VS: And you play the drums on this record, right?
JH: I play a bunch of drums, but there are a few songs that also have some programmed drums that were done by my friend Jed Davis in Connecticut. He helped out with some of the recording, and he built up some pretty elaborate drum tracks on a few of the songs. The ones that I play on — when I record at home, I like to start with a really minimal drumbeat and then I start adding onto that; one that plays the same loop over and over again. And then I like to go into the studio and add real drums on top of that. So, when I’m playing drums, my playing is very minimal groove. You can tell which of the tracks I’m playing on, because Jed’s programmed drums are much more elaborate and involved.
VS: One of the things that strikes me about Blood is the stark contrast between how the music sounds and how the lyrics land. It’s a rewarding record to listen to in that respect, in that we’re continually asked to examine the intersection between melody and mood — which creates which, and to what extent can one lull the other into abstraction. It seems purposeful on your part, the decision to have these fun, danceable melodies stand in opposition — or is it opposition? — to what you’ve called the “damaged lyrical content.” Can you speak to that dichotomy a bit?

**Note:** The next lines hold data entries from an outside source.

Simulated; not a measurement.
{"formula": "Sr2Cu4As3P", "space_group": "P-4m2", "property": "Bader charges", "method": {"name": "r²SCAN, with Bader's analysis of the density", "program": "our DFT code", "known_error": "In our tests on over 100 crystals, our DFT code's and VASP's mean charges of an element differed by 0.01 e in the median, and by about 0.3 e at most, in perchlorates, where our DFT code's match a calculation with all the electrons."}, "notes": ["Sites are numbered by element in the order of the structure's list, and are given only where an element's atoms differ by 0.05 e or more.", "A Bader charge is not an oxidation state: in a salt it's usually smaller, and in an alloy it also counts how the atoms share the space.", "Our own script averages the atoms' charges, and gives any maximum of the density on a bond between two like atoms of a non-metal or metalloid to those atoms.", "Electrons between the atoms, as in an electride, count as an atom's unless the density has a maximum there."], "values": {"mean_charges_e": {"Sr": 1.42, "Cu": 0.09, "As": -0.83, "P": -0.7}, "charges_of_unlike_sites_e": {"As1": -0.51, "As2": -0.99}, "mean_basin_volumes_Å3": {"Sr": 17.6, "Cu": 14.1, "As": 23.2, "P": 20.5}}, "structure": {"cell": {"a": 4.279, "c": 9.929}, "sites": [["Sr", "2g", 0, 0.5, 0.2501], ["Cu", "1a", 0, 0, 0], ["Cu", "1b", 0.5, 0.5, 0], ["Cu", "2g", 0, 0.5, 0.6171], ["As", "1c", 0.5, 0.5, 0.5], ["As", "2g", 0, 0.5, 0.8669], ["P", "1d", 0, 0, 0.5]], "relaxed_in": "r²SCAN", "starting_structure": "a calculated one from the Alexandria database"}, "ground_state": {"method": "r²SCAN", "program": "our DFT code", "energy_above_hull_meV_per_atom": 18, "magnetic_order": "none"}, "run_times": {"this_property": ["Our DFT code, r²SCAN single point with Bader charges (10 atoms, 486 k-points): 45 s on 4 vCPUs (AMD EPYC)."]}}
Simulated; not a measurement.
{"formula": "AgIn4Bi", "space_group": "C2/m", "property": "plasma frequency and Fermi velocity", "method": {"name": "r²SCAN", "program": "The DFT code and BoltzTraP2 26.3.1", "known_error": "In our tests on 28 metals, its plasma frequencies missed the measured ones by 13% in the median and were mostly too high, most of all in the magnets Fe and FeSn, at 1.7 and 2.6 times the measured."}, "notes": ["BoltzTraP2 interpolated the bands from 11468 irreducible k-points. The sums over the Fermi surface are at 300 K, without spin–orbit coupling. The plasma frequency is Drude's, unscreened. All electrons are taken to have one mean free path λ, which isn't calculated. Correlations that make electrons heavier are left out.", "The remaining notes are on the crystal's structure and ground state.", "The crystal's structure is within 0.1 Å of space group Immm."], "values": {"plasma_frequency_eV": 5.05, "rms_fermi_velocity_1e5_m_per_s": 8.27, "resistivity_times_mean_free_path_1e-16_ohm_m2": 17.4, "lowest_plasma_frequency_eV": 4.01, "highest_plasma_frequency_eV": 5.96, "resistivity_times_mean_free_path_along_best_axis_1e-16_ohm_m2": 13.7, "resistivity_times_mean_free_path_along_worst_axis_1e-16_ohm_m2": 24.1}, "structure": {"cell": {"a": 15.895, "b": 7.297, "c": 5.878, "beta": 111.32}, "sites": [["Ag", "4i", -0.0009, 0, 0.2611], ["In", "4g", 0, 0.3125, 0], ["In", "4i", 0.1825, 0, 0.1835], ["In", "8j", 0.1141, 0.2887, 0.6127], ["Bi", "4i", 0.2763, 0, 0.7759]], "relaxed_in": "r²SCAN", "starting_structure": "a calculated one from the Alexandria database"}, "ground_state": {"method": "r²SCAN", "program": "dft", "energy_above_hull_meV_per_atom": 109, "magnetic_order": "none"}, "notes_on_the_results": {"notes": ["The plasma frequency is 5.96 eV at 2° from c, 4.99 at 2° from the normal to the bc plane and 4.01 along b, with a root mean square of 5.05. On their own k-mesh, these sums have 0.38 states per eV and atom at the Fermi level.", "The resistivity times λ is 13.7 × 10⁻¹⁶ Ω m² at 3° from c, 17.3 at 3° from the normal to the bc plane and 24.1 along b, with a harmonic mean of 17.4."]}, "run_times": {"this_property": ["r²SCAN single point with band energies, 20 runs (12 atoms, 147 k-points): from 8 s (bands at 72 k-points) to 2.7 min (bands at 1,338 k-points) on 16 vCPUs, summing to 24 min.", "BoltzTraP2, band interpolation and Boltzmann transport, 4 runs (12 atoms, 7 bands): from 11 s (72 irreducible k-points) to 18 s (1,363 irreducible k-points) on 4 vCPUs (Intel Xeon), summing to 53 s.", "BoltzTraP2, band interpolation and Boltzmann transport, 2 runs (12 atoms, 7 bands): 60 s (4,015 irreducible k-points) and 8.3 min (11,468 irreducible k-points) on 32 vCPUs (AMD EPYC).", "Together these used 11 vCPU-hours."]}}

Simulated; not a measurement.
{"formula": "Mg11Pt4In9", "space_group": "Cmmm", "property": "plasma frequency and Fermi velocity", "method": {"name": "r²SCAN", "program": "The DFT code and BoltzTraP2 26.3.1", "known_error": "In our tests on 28 metals, its plasma frequencies missed the measured ones by 13% in the median and were mostly too high, most of all in the magnets Fe and FeSn, at 1.7 and 2.6 times the measured."}, "notes": ["BoltzTraP2 interpolated the bands from 10032 irreducible k-points. The sums over the Fermi surface are at 300 K, without spin–orbit coupling. The plasma frequency is Drude's, unscreened. All electrons are taken to have one mean free path λ, which isn't calculated. Correlations that make electrons heavier are left out."], "values": {"plasma_frequency_eV": 5.18, "rms_fermi_velocity_1e5_m_per_s": 8.29, "resistivity_times_mean_free_path_1e-16_ohm_m2": 16.3, "lowest_plasma_frequency_eV": 4.58, "highest_plasma_frequency_eV": 6.14, "resistivity_times_mean_free_path_along_best_axis_1e-16_ohm_m2": 12.6, "resistivity_times_mean_free_path_along_worst_axis_1e-16_ohm_m2": 19.4}, "structure": {"cell": {"a": 13.75, "b": 20.485, "c": 3.489}, "sites": [["Mg", "2a", 0, 0, 0], ["Mg", "4g", 0.3134, 0, 0], ["Mg", "4i", 0, 0.1574, 0], ["Mg", "4i", 0, 0.3741, 0], ["Mg", "8p", 0.2461, 0.1709, 0], ["Pt", "8q", 0.1497, 0.3996, 0.5], ["In", "2c", 0.5, 0, 0.5], ["In", "8q", 0.1091, 0.2609, 0.5], ["In", "8q", 0.1457, 0.0742, 0.5]], "relaxed_in": "r²SCAN", "starting_structure": "a calculated one from the Alexandria database"}, "ground_state": {"method": "r²SCAN", "program": "dft", "energy_above_hull_meV_per_atom": 48, "magnetic_order": "none"}, "notes_on_the_results": {"notes": ["The plasma frequency is 6.14 eV along c, 4.67 along b and 4.58 along a, with a root mean square of 5.18. On their own k-mesh, these sums have 0.31 states per eV and atom at the Fermi level.", "The resistivity times λ is 12.6 × 10⁻¹⁶ Ω m² along c, 18.9 along a and 19.4 along b, with a harmonic mean of 16.3."]}, "run_times": {"this_property": ["r²SCAN single point with band energies, 28 runs (24 atoms, 108 k-points): from 14 s (bands at 36 k-points) to 2.1 min (bands at 912 k-points) on 16 vCPUs, summing to 38 min.", "BoltzTraP2, band interpolation and Boltzmann transport, 5 runs (24 atoms): from 3 s (12 bands, 36 irreducible k-points) to 17 s (13 bands, 1,350 irreducible k-points) on 4 vCPUs (Intel Xeon), summing to 42 s.", "BoltzTraP2, band interpolation and Boltzmann transport, 2 runs (24 atoms, 13 bands): 54 s (3,800 irreducible k-points) and 8.4 min (10,032 irreducible k-points) on 32 vCPUs.", "Together these used 15 vCPU-hours."]}}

JH: It’s really not so purposeful. I seem to have a knack for these buoyant melodies that come from some joyful, innocent, incorruptible place inside of me, and there’s a bottomless well of those melodies that come bubbling up. So, I just like to take advantage of them and use them, that’s what comes naturally to me. But, yeah, I guess there’s also a rebellious side to me that wants to defy expectations that a song with dark lyrical content has to have dark musical accompaniment. I just think that’s dumb, and it’s a cliche. They’ll teach you that in music school — they teach you about genre, about style. How to play in certain styles. This is how to play R&B, this is how to play jazz, this is how to play country, this is how to play rock. And I think that’s all just so dumb. I don’t like genre and classification. I like the idea that my songs end up sounding so bubbly and pretty while, you know, talking about sticking a knife in someone’s neck. I think the rebel in me likes that juxtaposition. There’s something boring about darkness and darkness together. And I’m also not 100% dark in my outlook, and the especially violent songs on this record are comical because they’re so over the top. And if they sounded dark or dirge-like, that would just take all the comedy out of them.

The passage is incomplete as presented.